If a corporation has an unfunded pension liability which of the following statements are TRUE? I The expected payments from the retirement plan are in excess of the expected future assets in the plan II The expected payments from the retirement plan are lower than the expected future assets in the plan III The plan is in default and must be liquidated by the trustee IV The trustee must ensure that future funding is adequate A. I and III B. I and IV C. II and III D. II and IV

B. An unfunded pension liability means that expected payments from the retirement plan are in excess of the expected future assets in the plan. It is common for defined benefit pension plans to be underfunded, but the plan trustee is responsible to ensure that future funding is adequate as needed.

Which statement is TRUE about a non-qualified variable annuity?

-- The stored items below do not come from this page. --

Relaxed structures from a DFT study of the reaction O-MoCl3(OH)* + H2O → O-MoCl2(OH)2* + HCl (co-reactant's ligand exchange; following O-H* + MoCl5 → O-MoCl4* + HCl and then O-MoCl4* + H2O → O-MoCl3(OH)* + HCl; the grafted Mo is bonded to one O of the surface) on α-cristobalite SiO2(101) with 4.9 single silanols per nm²

They can include metastable forms and reference structures, such as a clean host or a free molecule. Learned potentials proposed many of the starting structures, and made any amorphous part.

A slab (Cl2H17MoO66Si32, net moment 1 μB), relaxed in r2SCAN+rVV10 with the first 40 atoms held:
118
Lattice="12.8567 0 0 -2.0524 12.6918 0 0 0 27.5" pbc="T T F"
H 7.08 2.814 6
H 3.353 5.987 6
H -0.375 9.16 6
H 8.755 12.333 6
H 1.73 0.184 6.474
H 10.859 3.357 6.474
H 7.132 6.53 6.474
H 3.405 9.703 6.474
O 5.86 1.102 7.332
O 2.133 4.275 7.332
O 11.262 7.448 7.332
O 7.535 10.621 7.332
Si 6.589 2.542 7.355
Si 2.862 5.715 7.355
Si -0.866 8.888 7.355
Si 8.264 12.061 7.355
Si 2.254 0.294 7.843
O 9.266 0.518 7.774
Si 11.383 3.467 7.843
O 5.539 3.691 7.774
Si 7.656 6.64 7.843
O 1.812 6.864 7.774
Si 3.929 9.813 7.843
O 10.942 10.037 7.774
O 0 2.816 7.898
O 9.129 5.989 7.898
O 5.402 9.162 7.898
O 1.675 12.335 7.898
Si 5.232 0.017 8.345
O 2.383 1.84 8.29
Si 1.505 3.19 8.345
O 11.512 5.013 8.29
Si 10.634 6.363 8.345
O 7.785 8.186 8.29
Si 6.907 9.536 8.345
O 4.058 11.358 8.29
O 7.806 2.577 8.414
O 4.078 5.75 8.414
O 0.351 8.923 8.414
O 9.48 12.096 8.414
Si 5.38 4.898 8.844
Si 9.102 1.717 8.852
O 10.409 2.669 8.866
O 6.683 5.847 8.866
Si 1.649 8.066 8.851
O 2.953 9.019 8.863
Si 10.776 11.236 8.854
O -0.775 12.192 8.865
O 5.246 0.647 9.838
O 1.521 3.792 9.849
O 10.685 6.995 9.825
O 6.963 10.169 9.823
O 8.868 1.145 10.341
O 5.186 4.341 10.35
O 1.452 7.484 10.342
O 10.561 10.659 10.343
O 9.343 5.247 11.243
O 5.546 8.452 11.211
Si 4.673 0.317 11.308
O 0.151 2.071 11.284
Si 0.884 3.508 11.306
Si 10.079 6.69 11.284
Si 6.33 9.869 11.27
O 1.856 11.59 11.25
O 5.3 11.052 11.635
O -0.126 4.689 11.711
O 9.005 7.836 11.65
O 3.629 1.488 11.752
Si 5.773 4.523 11.846
O 10.905 0.612 11.924
Si 9.436 1.27 11.852
Si 1.998 7.631 11.859
O -0.259 10.149 11.935
Si 11.112 10.773 11.863
O 7.23 3.869 11.992
O 3.479 6.998 11.988
O 9.575 2.817 12.303
O 5.866 6.062 12.317
Si 4.995 7.427 12.342
O 2.125 9.182 12.303
Si 1.252 10.54 12.339
O -1.628 12.325 12.32
O 5.855 0.361 12.404
Si 12.412 0.998 12.354
O 2.098 3.512 12.402
Si 8.772 4.212 12.355
O 11.251 6.721 12.39
O 7.493 9.854 12.388
Si 3.468 2.763 12.703
O 8.439 0.469 12.837
O 4.75 3.701 12.811
Si -0.297 5.869 12.825
O 1.001 6.828 12.831
Si 8.806 8.99 12.772
O 10.098 9.952 12.809
Si 5.11 12.17 12.788
O 12.484 1.692 13.813
O 8.988 4.814 13.846
O 5.2 8.076 13.817
O 1.418 11.263 13.777
H 8.783 5.738 14.028
H 4.887 8.975 13.987
O 8.581 8.282 14.219
O 4.893 11.369 14.177
O 3.301 2.23 14.325
O -0.439 5.282 14.318
H 0.064 1.205 14.524
H 11.666 4.712 14.506
H 2.482 1.7 14.63
H 7.678 8.317 14.553
H 4.05 1.705 14.781
H 4.29 11.77 14.823
O -0.738 10.408 14.935
O 1.696 0.528 15.289
Mo 0.525 11.747 15.392
H -1.161 9.947 15.671
Cl 4.729 0.253 15.892
Cl 0.616 10.856 17.503

A slab (Cl2H17MoO66Si32, net moment 1 μB), relaxed in r2SCAN+rVV10 with the first 40 atoms held:
118
Lattice="12.8567 0 0 -2.0524 12.6918 0 0 0 27.5" pbc="T T F"
H 7.08 2.814 6
H 3.353 5.987 6
H -0.375 9.16 6
H 8.755 12.333 6
H 1.73 0.184 6.474
H 10.859 3.357 6.474
H 7.132 6.53 6.474
H 3.405 9.703 6.474
O 5.86 1.102 7.332
O 2.133 4.275 7.332
O 11.262 7.448 7.332
O 7.535 10.621 7.332
Si 6.589 2.542 7.355
Si 2.862 5.715 7.355
Si -0.866 8.888 7.355
Si 8.264 12.061 7.355
Si 2.254 0.294 7.843
O 9.266 0.518 7.774
Si 11.383 3.467 7.843
O 5.539 3.691 7.774
Si 7.656 6.64 7.843
O 1.812 6.864 7.774
Si 3.929 9.813 7.843
O 10.942 10.037 7.774
O 0 2.816 7.898
O 9.129 5.989 7.898
O 5.402 9.162 7.898
O 1.675 12.335 7.898
Si 5.232 0.017 8.345
O 2.383 1.84 8.29
Si 1.505 3.19 8.345
O 11.512 5.013 8.29
Si 10.634 6.363 8.345
O 7.785 8.186 8.29
Si 6.907 9.536 8.345
O 4.058 11.358 8.29
O 7.806 2.577 8.414
O 4.078 5.75 8.414
O 0.351 8.923 8.414
O 9.48 12.096 8.414
Si 5.382 4.897 8.845
Si 1.648 8.063 8.848
Si 10.777 11.24 8.845
Si 9.104 1.717 8.853
O 10.409 2.67 8.864
O 6.681 5.852 8.863
O 2.948 9.023 8.866
O -0.771 12.189 8.866
O 5.224 0.626 9.85
O 1.551 3.799 9.84
O 10.656 7.013 9.821
O 6.957 10.174 9.822
O 8.892 1.13 10.341
O 5.212 4.324 10.341
O 1.444 7.464 10.335
O 10.554 10.662 10.331
O 5.483 8.519 11.221
Si 4.666 0.403 11.346
O 0.167 2.105 11.29
Si 0.926 3.531 11.301
O 9.359 5.267 11.263
Si 10.055 6.725 11.291
Si 6.318 9.905 11.274
O 1.825 11.674 11.389
O 5.315 11.115 11.631
O -0.106 4.72 11.65
O 8.987 7.869 11.679
Si 9.465 1.29 11.849
O 3.655 1.591 11.766
Si 5.78 4.55 11.841
Si 1.995 7.605 11.849
Si 11.092 10.808 11.846
O -0.288 10.139 11.94
O 10.936 0.634 11.952
O 7.235 3.89 12.022
O 3.473 6.987 11.993
O 5.897 6.111 12.232
O 2.118 9.177 12.249
O 9.608 2.844 12.253
Si 4.992 7.442 12.33
Si 1.226 10.506 12.31
O -1.588 12.355 12.284
O 5.868 0.421 12.421
Si 12.448 1.029 12.361
O 2.099 3.574 12.421
Si 8.777 4.225 12.366
O 11.261 6.78 12.368
O 7.473 9.863 12.396
O 8.459 0.515 12.85
Si 3.468 2.82 12.81
O 4.74 3.8 12.818
Si -0.323 5.873 12.768
O 0.984 6.831 12.841
Si 8.803 9.032 12.8
O 10.083 10.015 12.807
Si 5.124 12.226 12.79
O 12.556 1.698 13.832
O 5.191 8.039 13.824
O 8.876 4.858 13.851
O 1.278 11.029 13.879
H 4.976 8.961 14.011
H 9.754 5.013 14.219
O -0.691 5.202 14.201
O 4.889 11.413 14.173
O 8.699 8.444 14.3
O 3.291 2.311 14.353
H -0.323 4.335 14.398
H 0.151 1.18 14.52
H 7.93 7.908 14.516
H 4.088 1.98 14.798
H 4.328 11.807 14.855
O -1.216 10.889 15.135
H 2.249 1.333 15.204
O 1.667 0.566 15.45
Mo 0.498 11.618 15.406
H -1.461 10.043 15.536
Cl 4.573 0.107 16.058
Cl 0.738 10.334 17.261

A slab (Cl2H17MoO66Si32, net moment 1 μB), relaxed in r2SCAN+rVV10 with the first 40 atoms held:
118
Lattice="12.8567 0 0 -2.0524 12.6918 0 0 0 27.5" pbc="T T F"
H 7.08 2.814 6
H 3.353 5.987 6
H -0.375 9.16 6
H 8.755 12.333 6
H 1.73 0.184 6.474
H 10.859 3.357 6.474
H 7.132 6.53 6.474
H 3.405 9.703 6.474
O 5.86 1.102 7.332
O 2.133 4.275 7.332
O 11.262 7.448 7.332
O 7.535 10.621 7.332
Si 6.589 2.542 7.355
Si 2.862 5.715 7.355
Si -0.866 8.888 7.355
Si 8.264 12.061 7.355
Si 2.254 0.294 7.843
O 9.266 0.518 7.774
Si 11.383 3.467 7.843
O 5.539 3.691 7.774
Si 7.656 6.64 7.843
O 1.812 6.864 7.774
Si 3.929 9.813 7.843
O 10.942 10.037 7.774
O 0 2.816 7.898
O 9.129 5.989 7.898
O 5.402 9.162 7.898
O 1.675 12.335 7.898
Si 5.232 0.017 8.345
O 2.383 1.84 8.29
Si 1.505 3.19 8.345
O 11.512 5.013 8.29
Si 10.634 6.363 8.345
O 7.785 8.186 8.29
Si 6.907 9.536 8.345
O 4.058 11.358 8.29
O 7.806 2.577 8.414
O 4.078 5.75 8.414
O 0.351 8.923 8.414
O 9.48 12.096 8.414
Si 9.105 1.719 8.848
Si 5.382 4.894 8.845
Si 10.776 11.238 8.848
O 10.409 2.672 8.864
O 6.68 5.851 8.864
Si 1.648 8.063 8.854
O 2.951 9.019 8.865
O -0.775 12.191 8.866
O 5.246 0.646 9.837
O 1.54 3.797 9.842
O 10.68 7.019 9.816
O 6.914 10.171 9.829
O 8.902 1.138 10.336
O 5.221 4.299 10.338
O 1.45 7.469 10.343
O 10.54 10.668 10.338
O 9.307 5.288 11.205
Si 4.645 0.366 11.308
O 0.148 2.104 11.296
Si 0.909 3.53 11.298
Si 10.04 6.73 11.262
O 5.502 8.525 11.296
Si 6.294 9.936 11.302
O 1.815 11.639 11.264
O 8.986 7.891 11.63
O 3.607 1.556 11.701
O -0.118 4.717 11.659
O 5.302 11.145 11.683
Si 9.45 1.317 11.847
Si 5.768 4.536 11.843
Si 1.976 7.636 11.868
O -0.287 10.161 11.934
Si 11.09 10.795 11.853
O 10.912 0.645 11.994
O 3.449 7.004 12.036
O 7.23 3.9 12.077
O 9.62 2.879 12.231
O 5.868 6.095 12.212
Si 8.782 4.253 12.341
O 2.088 9.195 12.27
Si 1.229 10.556 12.321
O -1.63 12.343 12.319
O 5.81 0.408 12.421
Si 12.434 1.027 12.363
O 2.089 3.549 12.415
O 11.213 6.755 12.376
Si 4.969 7.435 12.373
O 7.492 9.925 12.387
Si 3.456 2.771 12.746
O 8.42 0.587 12.841
O 4.726 3.753 12.811
Si -0.344 5.881 12.767
O 0.953 6.838 12.838
Si 8.781 9.032 12.765
O 10.079 9.997 12.824
Si 5.097 12.275 12.835
O -0.252 1.733 13.824
O 8.982 4.935 13.807
O 1.383 11.243 13.778
O 5.038 8.006 13.882
H 9.884 4.914 14.157
O -0.725 5.202 14.199
H 5.883 8.314 14.225
O 8.452 8.346 14.198
O 3.316 2.185 14.293
H 8.75 7.442 14.341
O 4.971 11.657 14.309
H -0.28 4.38 14.431
H -0.114 1.151 14.578
H 4.107 11.519 14.727
H 4.086 2.361 14.844
H 2.44 1.094 14.929
Cl -0.505 9.584 15.288
O 1.971 0.316 15.398
Mo 0.785 11.438 15.581
O 2.657 11.523 15.908
H 2.859 11.478 16.854
Cl 0.618 11.13 17.884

A. Contributions to the contract are tax-deductible B. Investments held in the separate account grow tax-deferred C. Withdrawals from the contract prior to retirement age are tax-free D. Withdrawals from the contract after retirement age are tax-free

B. Contributions to a non-qualified variable annuity contract are not deductible. The separate account grows tax-deferred (the main benefit of the contract), making Choice B true. Any distributions are taxable on amounts above that contributed to the contract. Furthermore, if a premature distribution is taken (prior to age 59 1/2), a 10% penalty tax is imposed as well.

When comparing Section 529 plans to Coverdell Education Savings Accounts, which statement is FALSE? A. The account may be opened by any adult B. Annual contributions are limited to $2,000 per beneficiary C. Earnings build in the account tax deferred D. Distributions to pay for higher education expenses are not taxable

B. There is a maximum $2,000 annual contribution into a Coverdell Education Savings Account; there is no maximum annual contribution into a Section 529 account - any contribution limits are set by the state (and are typically quite high). Any adult can open either type of account for a beneficiary; contributions to either are not tax deductible; earnings build tax-deferred in both; and distributions to pay for qualified higher education expenses are not taxable for both.

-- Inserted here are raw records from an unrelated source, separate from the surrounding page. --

Relaxed structures from a DFT study of the aqueous equilibrium [Cd(HO2)(H2O)5]⁺ + HO2⁻ ⇌ [Cd(HO2)2(H2O)5]; ligand, in any protonation state: peroxide

They can include metastable forms and fragments. Learned potentials proposed many of the starting structures.

A dissolved species (1 Cd, 10 H and 8 O atoms, singlet), relaxed in B3LYP-D4 in a continuum of water:
19
pbc="F F F"
Cd -0.089 -0.257 -0.223
O 1.916 1.839 -0.688
O 1.77 0.457 -1.18
O -1.993 -0.698 0.785
O -1.861 -1.915 1.594
O 0.989 0.896 1.729
O -0.796 -1.294 -2.295
O 0.583 -2.441 0.591
O -0.848 2.008 -0.902
H 1.304 -2.366 1.235
H 0.363 1.486 2.177
H -1.292 2.478 -0.18
H -1.765 -1.341 -2.33
H 2.751 2.125 -1.093
H -1.81 -1.57 2.502
H -0.245 -2.503 1.127
H 1.506 1.477 1.132
H 0.063 2.368 -0.92
H -0.547 -0.749 -3.06

A dissolved species (1 Cd, 8 H and 7 O atoms, singlet), relaxed in B3LYP-D4 in a continuum of water:
16
pbc="F F F"
Cd 0.423 -0.13 -0.502
O -0.006 -2.582 1.027
O 0.97 -2.22 -0.019
O 1.626 0.736 -2.103
O 1.357 2.169 -2.241
O 0.371 0.01 1.9
O -1.776 -1.092 -0.525
O -0.65 2.002 -0.48
H 0.267 -3.482 1.271
H 2.154 2.576 -1.859
H 0.179 -0.942 2.036
H -0.412 0.481 2.226
H -1.581 -1.831 0.087
H -2.428 -0.541 -0.064
H 0.006 2.384 -1.114
H -0.5 2.461 0.361

A dissolved species (1 Cd, 6 H and 6 O atoms, singlet), relaxed in B3LYP-D4 in a continuum of water:
13
pbc="F F F"
Cd 0.041 0.112 0.968
O 1.753 2.395 0.203
O 1.636 1.49 1.345
O -1.514 -1.123 1.77
O -1.706 -2.272 0.885
O 0.589 -1.712 -0.458
O -0.64 1.572 -0.784
H 2.504 2.023 -0.292
H -2.497 -2.023 0.375
H -0.236 -2.199 -0.226
H 0.505 -1.485 -1.398
H 0.2 2.085 -0.738
H -0.635 1.136 -1.651

A dissolved species (1 Cd, 10 H and 8 O atoms, singlet), relaxed in B3LYP-D4 in a continuum of water:
19
pbc="F F F"
Cd -0.003 -0.003 0.099
O 1.061 0.867 -2.5
O 1.698 0.436 -1.243
O -1.851 -0.246 1.267
O -1.693 -1.35 2.22
O 1.191 1.068 1.93
O -0.837 -1.074 -1.991
O 0.584 -2.163 1.037
O -0.83 2.115 -0.898
H 1.378 -2.1 1.591
H 2.143 1.118 1.748
H -0.277 2.011 -1.7
H -1.751 -0.814 -2.186
H 1.822 1.056 -3.074
H -1.552 -0.892 3.067
H -0.18 -2.103 1.663
H 1.122 0.539 2.742
H -1.745 2.038 -1.21
H -0.282 -0.503 -2.562

A dissolved species (1 Cd, 8 H and 7 O atoms, singlet), relaxed in B3LYP-D4 in a continuum of water:
16
pbc="F F F"
Cd 0.154 0.008 -0.325
O 0.144 2.994 -0.72
O -0.707 1.858 -1.08
O 0.376 -2.962 -0.788
O 1.27 -1.854 -0.441
O -0.47 0.077 1.973
O -1.748 -1.318 -1.057
O 2.135 1.356 0.073
H -0.525 -0.816 2.351
H 1.625 2.18 -0.117
H -1.206 -2.143 -1
H 0.695 -3.227 -1.668
H -0.325 3.389 0.034
H 2.347 1.393 1.019
H -2.409 -1.391 -0.351
H -1.356 0.456 2.097

A dissolved species (1 Cd, 8 H and 7 O atoms, singlet), relaxed in B3LYP-D4 in a continuum of water:
16
pbc="F F F"
Cd 0.543 0.277 -0.053
O 0.817 0.5 2.081
O -0.481 0.31 2.733
O 1.44 -2.205 -0.118
O 2.059 -2.297 -1.422
O -1.564 -0.707 0.468
O -0.59 2.382 -0.404
O 1.442 0.112 -1.977
H -0.771 1.221 2.915
H 0.643 -2.758 -0.214
H -2.304 -0.21 0.086
H -1.502 -0.41 1.407
H -1.33 2.493 0.215
H -0.994 2.432 -1.286
H 0.748 0.217 -2.645
H 1.844 -1.357 -1.789

A dissolved species (1 Cd, 8 H and 7 O atoms, singlet), relaxed in B3LYP-D4 in a continuum of water:
16
pbc="F F F"
Cd 0.079 -0.076 -0.542
O -0.09 2.622 0.481
O -0.628 1.976 -0.731
O 0.161 -2.967 -1.365
O 1.11 -1.924 -0.971
O -0.594 0.197 1.756
O -1.849 -1.171 -1.498
O 2.191 1.062 0.047
H -0.51 1.173 1.747
H 1.751 1.877 0.361
H -1.378 -2.039 -1.523
H 0.116 -3.529 -0.572
H -0.477 3.512 0.434
H 2.608 0.679 0.835
H -2.563 -1.278 -0.849
H 0.074 -0.112 2.389

A dissolved species (1 Cd, 10 H and 8 O atoms, singlet), relaxed in B3LYP-D4 in a continuum of water:
19
pbc="F F F"
Cd 0.252 0.323 0.242
O -0.059 0.639 2.421
O -0.292 -0.722 2.94
O 1.725 1.676 -0.731
O 1.138 1.93 -2.06
O -1.31 1.929 -0.757
O -1.646 -1.168 0.6
O 1.618 -1.528 1.068
O 0.32 -0.692 -1.972
H -0.522 -0.562 3.871
H 1.804 2.494 -2.486
H -2.035 1.489 -1.228
H -0.686 2.216 -1.456
H -1.451 -1.281 1.555
H -1.5 -2.042 0.205
H 1.43 -2.358 0.602
H 1.159 -1.608 1.928
H 0.621 0.128 -2.417
H -0.567 -0.863 -2.326

A dissolved species (1 Cd, 8 H and 7 O atoms, singlet), relaxed in B3LYP-D4 in a continuum of water:
16
pbc="F F F"
Cd 0.52 0.204 -0.068
O 2.681 -1.822 0.451
O 1.938 -1.301 -0.696
O -1.704 2.008 -0.457
O -0.38 2.174 0.169
O -1.665 -0.585 0.558
O 1.637 0.069 2.07
O -0.357 0.437 -2.364
H -0.805 -0.366 -2.672
H 1.043 -0.257 2.765
H -2.129 0.228 0.269
H -2.138 2.855 -0.26
H 2.271 -2.692 0.598
H 2.159 -0.716 1.776
H -1.996 -1.289 -0.021
H -1.075 1.053 -2.118

A dissolved species (1 Cd, 8 H and 7 O atoms, singlet), relaxed in B3LYP-D4 in a continuum of water:
16
pbc="F F F"
Cd -0.601 -0.143 0.147
O -0.177 -0.227 -2.79
O -1.33 -0.146 -1.89
O -0.681 2.485 0.45
O -1.004 2.646 1.852
O 1.547 0.333 -0.774
O -1.058 0.125 2.21
O 0.013 -2.473 0.252
H 1.234 0.132 -1.687
H 0.586 -2.729 -0.489
H -0.323 -0.228 2.732
H -0.164 -1.165 -3.046
H 0.253 2.761 0.407
H 2.201 -0.352 -0.565
H 0.529 -2.676 1.049
H -1.024 1.657 2.144

A dissolved species (1 Cd, 10 H and 8 O atoms, singlet), relaxed in B3LYP-D4 in a continuum of water:
19
pbc="F F F"
Cd 0.093 0.521 0.452
O 0.234 -1.118 -2.022
O 1.183 -0.267 -1.29
O -0.611 -1.962 0.869
O -0.211 -2.937 -0.114
O 2.135 0.131 1.743
O -1.005 1.092 2.184
O -1.764 0.583 -1.237
O 0.927 2.745 -0.132
H -0.036 -2.366 -0.913
H 0.378 3.429 0.284
H -1.313 -0.08 -1.801
H -1.922 1.25 1.917
H 1.915 -0.089 2.663
H -2.56 0.137 -0.908
H 0.706 -1.318 -2.848
H -1.584 -1.998 0.834
H 0.836 2.901 -1.086
H 2.597 -0.654 1.406

A dissolved species with 12 outer waters (1 Cd, 34 H and 20 O atoms, singlet), relaxed in B3LYP-D4 in a continuum of water:
55
pbc="F F F"
Cd -0.194 -0.001 -0.154
O 1.975 1.707 -1.436
O 1.75 0.275 -1.254
O -1.992 0.492 1.134
O -1.711 0.358 2.559
O 0.921 1.896 1.094
O -1.42 -1.277 -1.711
O 0.313 -2.041 0.819
O -0.807 2.031 -1.557
H 1.181 -2.426 0.538
H 0.18 2.531 1.179
H -1.147 2.629 -0.853
H -2.257 -1.441 -1.218
H 2.967 1.774 -1.413
H -2.568 0.014 2.931
H 0.4 -1.864 1.792
H 1.41 2.149 0.279
H 0.11 2.314 -1.73
H -1.668 -0.682 -2.466
O -4.179 -2.934 2.229
H -3.989 -2.454 1.383
H -5.072 -3.294 2.124
O 4.691 1.597 -1.154
H 5.07 2.343 -0.665
H 4.567 0.883 -0.485
O -3.528 -1.37 0.084
H -4.328 -0.943 -0.257
H -3.017 -0.643 0.561
O 0.15 0.216 -5.356
H 0.526 1.054 -5.666
H 0.83 -0.16 -4.734
O 3.677 -0.469 0.4
H 2.912 -0.206 -0.196
H 3.402 -0.163 1.291
O 2.763 -3.019 0.085
H 3.114 -3.648 0.733
H 3.238 -2.167 0.259
O -1.613 3.065 0.843
H -2.29 3.654 1.205
H -1.915 2.118 1.01
O 1.862 -0.905 -3.586
H 2.793 -0.906 -3.852
H 1.838 -0.431 -2.697
O -1.963 0.584 -3.623
H -1.63 1.246 -2.979
H -1.232 0.489 -4.282
O -3.946 -0.638 3.7
H -4.735 -0.1 3.536
H -4.116 -1.493 3.229
O 0.391 -1.197 3.384
H -0.371 -0.621 3.132
H 1.175 -0.609 3.31
O 2.523 0.506 2.783
H 1.958 1.14 2.279
H 3.002 1.038 3.437

A dissolved species with 12 outer waters (1 Cd, 32 H and 19 O atoms, singlet), relaxed in B3LYP-D4 in a continuum of water:
52
pbc="F F F"
Cd 0.548 0.149 -0.568
O 0.757 3.018 0.621
O 0.134 2.346 -0.516
O 0.927 -2.978 -1.064
O 1.637 -1.826 -0.522
O -0.921 -0.596 1.236
O -1.316 -0.34 -1.946
O 2.198 0.802 1.107
H -1.288 -1.417 0.833
H 1.819 1.714 1.139
H -1.664 -1.17 -1.554
H 1.237 -3.717 -0.476
H 0.007 3.095 1.262
H 1.895 0.365 1.934
H -2.021 0.336 -1.792
H -1.689 0.025 1.305
O 2.673 -2.537 1.837
H 2.15 -2.026 2.486
H 2.319 -2.217 0.96
O -2.981 1.173 1.279
H -3.191 1.316 0.318
H -3.816 0.94 1.711
O -1.65 -2.637 -0.42
H -2.149 -3.466 -0.384
H -0.714 -2.876 -0.663
O -1.8 3.817 -1.491
H -2.089 4.406 -0.759
H -1.017 3.305 -1.11
O 1.841 0.666 -2.568
H 2.595 0.025 -2.554
H 2.239 1.544 -2.463
O -1.467 3.227 2.2
H -1.391 3.195 3.166
H -2.053 2.47 1.944
O 1.787 -4.865 0.731
H 1.034 -5.272 1.187
H 2.1 -4.146 1.335
O -3.209 1.57 -1.382
H -4.048 1.604 -1.865
H -2.778 2.47 -1.488
O 3.529 -1.448 -2.236
H 4.387 -1.356 -1.796
H 2.851 -1.64 -1.501
O 0.999 -0.684 3.154
H 0.722 -0.383 4.031
H 0.187 -0.687 2.589
O -2.48 5.36 0.775
H -2.171 4.654 1.391
H -3.433 5.432 0.936
O 3.105 -3.711 -3.782
H 3.301 -2.907 -3.244
H 2.357 -4.121 -3.323

A dissolved species with 12 outer waters (1 Cd, 36 H and 21 O atoms, singlet), relaxed in B3LYP-D4 in a continuum of water:
58
pbc="F F F"
Cd 0.08 -0.452 -0.517
O 2.151 -0.543 1.824
O 1.333 0.453 1.139
O -2.178 -0.404 -0.765
O -2.748 -1.542 -1.469
O 1.218 0.672 -2.286
O -0.275 -2.312 -2.029
O 2.469 -1.674 -0.663
O 0.011 -2.188 1.305
O -0.735 1.949 -0.097
H 2.562 0.015 2.54
H -3.016 -2.171 -0.742
H 1.951 1.124 -1.805
H 0.677 1.39 -2.71
H 0.125 -2.057 -2.896
H -1.256 -2.187 -2.077
H 2.214 -2.61 -0.577
H 2.667 -1.387 0.252
H 0.325 -3.006 0.855
H 0.793 -1.823 1.771
H -1.295 2.189 -0.856
H -0.075 2.668 0.011
O 1.271 3.812 0.468
H 2.005 3.272 0.086
H 1.345 4.694 0.073
O 1.218 -1.379 -4.102
H 0.801 -1.058 -4.916
H 1.349 -0.576 -3.544
O 2.882 1.83 -0.431
H 2.37 1.266 0.24
H 3.823 1.681 -0.262
O -0.333 2.503 -3.54
H -0.143 3.411 -3.258
H -1.209 2.287 -3.136
O 1.061 3.159 3.207
H 0.34 2.488 3.175
H 1.148 3.462 2.276
O -2.992 0.175 1.687
H -2.781 -0.054 0.733
H -3.843 0.637 1.675
O -0.558 0.907 2.984
H -1.43 0.768 2.562
H 0.106 0.702 2.269
O -2.584 1.664 -2.282
H -3.472 2.023 -2.149
H -2.51 0.829 -1.714
O 3.023 1.254 3.642
H 3.891 1.629 3.43
H 2.378 1.991 3.485
O -3.515 -3.341 0.394
H -3.098 -4.193 0.194
H -3.121 -3.058 1.262
O 0.926 -4.103 -0.428
H 0.409 -3.649 -1.137
H 0.791 -5.055 -0.545
O -2.379 -2.332 2.654
H -1.468 -2.327 2.277
H -2.702 -1.422 2.46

Which of the following statements are TRUE when describing a variable annuity separate account? I The separate account is part of the insurance company's general account holdings II The separate account is legally segregated from the insurance company's general account holdings III The separate account invests in shares of a designated mutual fund IV The separate account makes direct investments in shares of stock A. I and III B. I and IV C. II and III D. II and IV

C. An accumulation unit is an accounting measure used for valuing a variable annuity holder's interest in the separate account. The separate account buys shares of a designated mutual fund. The performance of the mutual fund determines the annuity amount to be paid. Direct investments in shares of stock cannot be made in the separate account; the account only buys shares of open-end management companies (mutual funds).

For an Individual Retirement Account contribution to be deductible from that year's tax return, the contribution must be made by no later than: A. April 15th of that year B. December 31st of that year C. April 15th of following year D. December 31st of the following year

C. IRA contributions must be made by April 15th of the following year - no extensions are permitted.

During the accumulation phase of a variable annuity: I funds can be distributed to unit holders II funds cannot be distributed to unit holders III as interest, dividends, and capital gains are received, the investor has the option of reinvesting in more shares IV as interest, dividends, and capital gains are received, these must be reinvested in more accumulation units A. I and III B. I and IV C. II and III D. II and IV

D. As interest, dividends, and capital gains are realized from the securities held in the separate account during the accumulation phase, these must be automatically reinvested to buy more accumulation units for the contract holder. These cannot be distributed to the unit holders until the contract is annuitized. Thus, the accumulation phase allows payments to be made into the plan; requires that all dividends and capital gains be reinvested in the plan; and does not allow distributions to be taken out of the plan.